According to Mike Baird, Tandberg senior director for business value and positioning, the Callway service is really intended as a starter kit for IT organizations looking to put their proverbial toe in the telepresence waters. For example, Tandberg recommends the service for customers who need only 10 or fewer end points. Beyond that, Tandberg recommends deploying on-premise servers.
Over time, however, more telepresence systems will be delivered as a service, following the same adoption path as unified communications. Ultimately, Baird said the deployment model surrounding telepresence systems is likely to be a hybrid model where some servers will be hosted in the cloud, while others are deployed locally.
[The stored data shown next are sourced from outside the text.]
First-principles data

Task: estimate the GGA-PBEsol result for topaz-type Al2GeO4F2.
Answer: calculated minimum vertical band gap 4.232 eV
r²SCAN-D4//ωB97X-D3(BJ) gives the gas-phase dissociative ionization e⁻ + SnCl(NMe2) → Sn(NMe2)⁺ + Cl + 2 e⁻ (remark: not checked against measurements) a thermochemical onset at 0 K of 10.56 eV.

r²SCAN-D4//ωB97X-D3(BJ) predicts that Cl-atom loss on electron ionization of gaseous SnCl$_{2}$I$_{2}$ (products: SnClI$_{2}$⁺ + Cl + 2 e⁻) (remark: not checked against measurements) has a thermochemical onset at 0 K of 11.39 eV.

PBE0-D3(BJ)//ωB97X-D3(BJ) gives the gas-phase dissociative electron attachment e⁻ + AlMe2(SH) → AlMe2 + SH⁻ (remark: not checked against measurements) a thermochemical onset at 0 K of 1.90 eV.

CCSD(T)//ωB97X-D3(BJ) gives the Si(OH)$_{2}$⁺ + OH⁻ channel in the electron-impact ion-pair dissociation of gas-phase Si(OH)$_{3}$ (remark: not checked against measurements) a thermochemical onset at 0 K of 10.75 eV.

ωB97M-V//ωB97X-D3(BJ) predicts that the EI fragmentation of gaseous In(O$_{2}$CH) to In⁺ (In(O$_{2}$CH) + e⁻ → In⁺ + O$_{2}$CH + 2e⁻) (remark: not checked against measurements) has a thermochemical onset at 0 K of 10.27 eV.

r²SCAN-D4//ωB97X-D3(BJ) predicts that the gas-phase dissociative electron attachment e⁻ + GaH2(OtBu) → GaH(OtBu) + H⁻ (remark: not checked against measurements) has a thermochemical onset at 0 K of 2.52 eV.

ωB97M-V//ωB97X-D3(BJ) predicts that the gas-phase ion-pair formation e⁻ + Sn(CH2SiMe3)Cl3 → SnCl3⁻ + CH2SiMe3⁺ (rearranged) + e⁻ (remark: not checked against measurements) has a thermochemical onset at 0 K of 5.29 eV.

B2GP-PLYP-D3(BJ)//ωB97X-D3(BJ) predicts that the gas-phase dissociative electron attachment e⁻ + SiF(OMe)2 → SiF(OMe)⁻ + OCH3 (remark: not checked against measurements) has a thermochemical onset at 0 K of 2.92 eV.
Simulation summary

PBE+D3 predicts that the copper indium aluminum selenide Cu₂InAlSe₄ (space group I-4) has a volume of 23.2 Å³/atom. In experiments on unstrained PtSe2 (P-3m1), the volume is 20.18 Å³/atom (diffraction). PBE+D3(BJ) gives 1T-platinum diselenide (-3% uniaxial strain along [1-100]) a volume of 19.6 Å³/atom. PBE predicts that the strontium titanium silicide SrTiSi₂ (space group Pmc2₁) (at 8 GPa) has a volume of 19.8 Å³/atom. Stillinger-Weber (force field) gives CdZnSSe (space group R3m) a volume of 23.8 Å³/atom.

To make that happen, however, the telepresence ecosystem needs to be open. Tandberg is in the process of being acquired by Cisco, which has its own set of proprietary telepresence offerings. So the industry as a whole is waiting to see how open Cisco's approach will be after acquiring Tandberg, which has a longtime commitment to open systems.
Separately, Tandberg has also rolled out a high-resolution personal telepresence end point called the EX90 that sports a rich user interface designed for senior executives. Once shown the EX90, it's more likely that senior executives will want to fund the adoption of telepresence systems, Baird said.
Callway will be formally rolled out in the third quarter, but customers are invited to apply to be part of the initial pilot starting at the end of April.